EUREKA -- Ending the blockade that kept loggers from the remote site where David "Gypsy" Chain was killed in mid-September, Humboldt County and state authorities raided the site early Wednesday morning, arresting at least five protesters and reportedly using pepper spray on some.

Reporters and others were kept behind police lines and not allowed to observe the police actions because it was a "crime scene," according to sheriff's lieutenant Steve Cobain. Asking what crime had been committed, he told KMUD public radio news director Estelle Fennell it was "trespassing." Later, in a broadcast interview, he elaborated that there was "vandalism on the road."

Although details are unclear at this time, it appears that the raid came today because investigators have just completed collecting forensic evidence at the site of Chain's death, such as photographs and measurements. Pacific Lumber had agreed not to log while the investigation was ongoing.
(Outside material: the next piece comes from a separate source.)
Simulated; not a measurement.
{"formula": "CaY2F8", "space_group": "P4/mmm", "property": "band gap", "method": {"name": "HSE06, without phonons or spin–orbit coupling, but for the values that name the coupling", "program": "dft"}, "caution": "The crystal's structure or ground state is in some doubt; see the notes after the results.", "values": {"band_gap_eV": 9.23, "gap_type": "direct", "valence_top_at": "Γ", "conduction_bottom_at": "Γ", "least_direct_gap_eV": 9.23, "band_gap_with_spin_orbit_eV": 9.24}, "structure": {"cell": {"a": 5.368, "c": 5.488}, "sites": [["Ca", "1a", 0, 0, 0], ["Y", "2e", 0, 0.5, 0.5], ["F", "8r", 0.2415, 0.2415, 0.27]], "relaxed_in": "r²SCAN", "starting_structure": "a calculated one from the Alexandria database"}, "ground_state": {"method": "r²SCAN", "program": "dft", "energy_above_hull_meV_per_atom": 80, "band_gap_eV": 7.63, "magnetic_order": "none"}, "notes_on_the_results": {"notes": ["The gap with spin–orbit coupling is HSE06's, plus the 0.01 eV that the coupling adds to the gap in r²SCAN on this structure.", "The remaining notes are on the crystal's structure and ground state.", "Another structure of this formula, one built by analogy with a form of BaY₂F₈, in space group C2/m, lies 16 meV per atom below the crystal."], "on_the_method": {"known_error": "In our tests on 19 halides to which it gave over 6 eV, HSE06 was 2 eV narrower than the measured gap on average."}}, "run_times": {"this_property": ["HSE06 single point (11 atoms, 32 k-points): 7 s on 16 vCPUs (Intel Xeon).", "r²SCAN+SOC single point with band energies (11 atoms, 54 k-points, with a search for the band edges over many further k-points): 6 s on 16 vCPUs (Intel Xeon).", "Together these used 3.5 vCPU-minutes.", "Of these, the runs added for a study of the band edges with spin–orbit coupling (methods run: r²SCAN+SOC) used 96 vCPU-seconds.", "A calculation may also rest on runs that weren't added for it."]}}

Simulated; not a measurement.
{"material": "GdSi₂ on AlN(0001)", "family": "contacts to nitride semiconductors", "design": {"semiconductor": "AlN", "face": "(0001)", "contact": "GdSi2"}, "name": "GdSi₂ on AlN(0001)", "semiconductor": "AlN", "semiconductor_face": "(0001)", "contact": "GdSi2", "contact_structure": "ThSi₂ type", "contact_space_group": "I4_1/amd", "spin": "none, so any magnetic order is left out", "terminating_element": null, "segregated_element": null, "method": "Periodic cells of alternating semiconductor and contact, each with two interfaces and its own orientation of the contact, which takes the strain. The learned potential PET-MAD chose each cell's endings and arrangement. Our DFT code then relaxed all but the semiconductor's middle in r²SCAN (PAW, 480 eV). A barrier joins r²SCAN's Fermi level to the bulk's HSE06 band edges through the electrostatic potential in that middle, with spin–orbit coupling in the valence edge. It is the named face's, and the interface energy is the mean of that face's and the opposite one's. The interface energy is against the bulk semiconductor and the strained contact, whose strain energy is the learned potential's, at the chemical potentials given, which are in the middle of any range that is left free, and against the pure element for any added atoms. That with no reservoir has each cell at the potentials that favour it least, of those that the two crystals allow. A relaxation has settled once its forces are under 0.12 eV/Å and the next step promises under 0.03 eV, or once they are under 0.35 eV/Å and two steps have gained under 0.03 eV.", "check_against_measurements": {"summary": "This method failed its comparison with measurements on such contacts. Against published electron barriers of 13 contacts on GaN and AlN, it was 1.16 eV off (root mean square), though studies of n-type and p-type layers differ by more than that among themselves. Within one study, the difference between two contacts was 1.00 eV off, which is worse than the 0.42 eV of predicting none. AlGaN₂, BN, most compounds and interface energies are unchecked. That comparison came before the search was made to favour stoichiometric faces, and a rerun of most of its cases was still worse than predicting none. The calculated gaps of GaN and AlN are 3.15 and 5.61 eV, against a measured 3.43 (Liu et al., MRS Proceedings) and 6.02 (Physical Review B 82, 075208, 2010). So these values are this method's, and aren't known to be a real contact's.", "properties": {}}, "known_limit": "Where our DFT code holds a lanthanide's 4f shell in the core, it uses pslibrary's PAW files with an added f projector. That projector was set by agreement with VASP, so a repeat in VASP isn't wholly independent.", "notes": ["with one cell, the barrier is that of the arrangement found, and another search could give a different one", "on this polar face the barrier is rough, as the potential's slope in the semiconductor's middle is followed in a straight line to the face", "the 4f electrons of Gd are held in the core, as for a trivalent atom", "every interface is clean and at 0 K; the search lets the outer 3 to 4 Å of each crystal mix, which for a reactive metal can take up most or all of the contact, as that may be only 11 Å thick", "the search is short and can miss the lowest arrangement, and the barriers have no image lowering or band bending", "the k-mesh is shifted to leave out the zone's centre, so states at a band's very edge aren't sampled; a negative barrier means that the Fermi level lies in the band, and its size is rough", "VASP supplied the band edges' small steps from the k-mesh to the true extrema, and the spin–orbit shift", "the learned potential was given Y in place of Gd", "in choosing the cells, any more or less N than a stoichiometric face has was priced at whichever end of the semiconductor's range of chemical potentials favours it least", "the search could add or remove outer atoms, so the element that meets the contact needn't be the one that usually ends this face"], "electron_barrier_eV": 2.12, "hole_barrier_eV": 3.49, "hse06_band_gap_eV": 5.61, "interface_energy_J_per_m2": 1.16, "interface_energy_with_no_reservoir_J_per_m2": 1.4, "values_are": "means over the cells", "cells_without_a_result": 0, "barrier_standard_error_eV": 0.27, "barrier_standard_error_is": "from the 0.27 eV by which such a contact's cells usually scatter", "chemical_potentials_against_the_elements_eV": {"Al": -1.63, "N": -1.63, "Gd": -0.92, "Si": -0.46}, "cells": [{"contact_face": "(001)", "contact_strains_percent": [-2.6, -6.2], "area_angstrom2": 75.2, "formula": "Al81Gd25N81Si45", "electron_barrier_eV": 2.12, "hole_barrier_eV": 3.49, "interface_energy_J_per_m2": 1.16, "rough_electron_barrier_at_the_opposite_face_eV": 3.21, "k_mesh": [6, 2, 1], "largest_force_eV_per_angstrom": 0.097, "relaxation_settled": true, "thickest_mixed_layer_angstrom": 0.0, "contact_atoms": 70, "contact_atoms_over_3.6_angstrom_from_the_semiconductors": 54, "structure_from_the_learned_potential": {"lattice_angstrom": [[0.0, 5.38, 0.0], [-13.977, -2.69, 0.0], [2.322, -0.667, 40.538]], "species": ["Si", "Si", "Si", "Si", "Si", "Si", "Si", "Si", "Si", "Si", "Gd", "Gd", "Gd", "Gd", "Gd", "N", "N", "N", "N", "N", "N", "N", "N", "N", "Al", "Al", "Al", "Al", "Al", "Al", "Al", "Al", "Al", "N", "N", "N", "N", "N", "N", "N", "N", "N", "Al", "Al", "Al", "Al", "Al", "Al", "Al", "Al", "Al", "N", "N", "N", "N", "N", "N", "N", "N", "N", "Al", "Al", "Al", "Al", "Al", "Al", "Al", "Al", "Al", "N", "N", "N", "N", "N", "N", "N", "N", "N", "Al", "Al", "Al", "Al", "Al", "Al", "Al", "Al", "Al", "N", "N", "N", "N", "N", "N", "N", "N", "N", "Al", "Al", "Al", "Al", "Al", "Al", "Al", "Al", "Al", "N", "N", "N", "N", "N", "N", "N", "N", "N", "Al", "Al", "Al", "Al", "Al", "Al", "Al", "Al", "Al", "N", "N", "N", "N", "N", "N", "N", "N", "N", "Al", "Al", "Al", "Al", "Al", "Al", "Al", "Al", "Al", "N", "N", "N", "N", "N", "N", "N", "N", "N", "Al", "Al", "Al", "Al", "Al", "Al", "Al", "Al", "Al", "N", "N", "N", "N", "N", "N", "N", "N", "N", "Al", "Al", "Al", "Al", "Al", "Al", "Al", "Al", "Al", "Si", "Si", "Si", "Si", "Si", "Gd", "Gd", "Gd", "Gd", "Gd", "Si", "Si", "Si", "Si", "Si", "Si", "Si", "Si", "Si", "Si", "Gd", "Gd", "Gd", "Gd", "Gd", "Si", "Si", "Si", "Si", "Si", "Si", "Si", "Si", "Si", "Si", "Gd", "Gd", "Gd", "Gd", "Gd", "Si", "Si", "Si", "Si", "Si", "Si", "Si", "Si", "Si", "Si", "Gd", "Gd", "Gd", "Gd", "Gd"], "cartesian_positions_angstrom": [[-3.928, -0.211, -14.748], [-12.322, 2.458, -14.737], [-1.122, 2.497, -14.729], [-9.507, -0.193, -14.718], [-6.729, 2.469, -14.717], [-13.728, -1.595, -13.44], [-5.298, 1.143, -13.428], [-2.552, 3.829, -13.424], [-8.166, 3.774, -13.412], [-10.906, 1.164, -13.412], [-10.966, -1.521, -12.274], [-2.469, 1.132, -12.258], [-5.408, 3.828, -12.237], [-8.032, 1.038, -12.114], [-13.766, 1.047, -12.112], [-1.53, 2.636, -10.408], [-6.238, -0.06, -10.386], [-12.42, 0.002, -10.358], [-9.325, 0.015, -10.351], [-7.754, 2.58, -10.333], [-0.001, 5.264, -10.318], [-4.651, 2.769, -10.27], [-3.122, 0.082, -10.268], [-10.872, 2.786, -10.218], [-13.964, -0.983, -9.738], [-7.783, -0.98, -9.733], [-6.17, 1.754, -9.701], [-1.598, 4.449, -9.703], [-12.378, 1.804, -9.639], [-9.361, 1.817,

Another spokesperson for the sheriff's office told KMUD didn't mention Pacific Lumber at all, saying only that it was a "private property issue" because unnamed property owners had been complaining since the weekend.


Members of Earth First! still vow that they will hold the line
The raid began at 7AM on October 7, with sheriff's deputies aided by officers from the police in nearby Fortuna, members of the California Highway Patrol, and the California Dept. of Forestry. The Earth First! office in Arcata, California reported more than 40 officers were counted.

Earth First! organizer Darryl Cherney said that they had received warning that a raid was imminent. By 10AM, more than 80 people had gathered at the police line in sympathy, including members of the clergy and human rights monitors.

Josh Brown of Earth First! was on the scene when police arrived and told KMUD it was a "military-style" operation, with officers tackling the activists and holding them to the ground in arrest positions.

Police used tools to tear down the blockade nearest to highway 36, which had no activists chained together in "lockdown," as described in a previous Monitor report. At a second blockade further up the logging trail, activists were caught unprepared to lockdown to a car, but others mounted tripod barricades, where they sit nearly 40 feet in the air, making it difficult for authorities to reach them. Arrests continued through the day, according to reports from the area.

Arcata Earth First! worker "Olive" said that two young women were chained to logging equipment at the death site as a final blockade. One was heard screaming "pepper spray" shortly after authorities reached the area. According to Earth First! the women still refused to release themselves, and were cut out of their restraints.

Members of Earth First! still vow that they will hold the line at the hilltop where Chain died in order to preserve any criminal evidence, and will prevent Pacific Lumber from resuming logging on Thursday morning.

In related news, sheriff's investigator Detective Juan Freeman told Monitor yesterday that A.E. Ammons, the logger who felled the tree killing Chain, is currently not a suspect in any crime.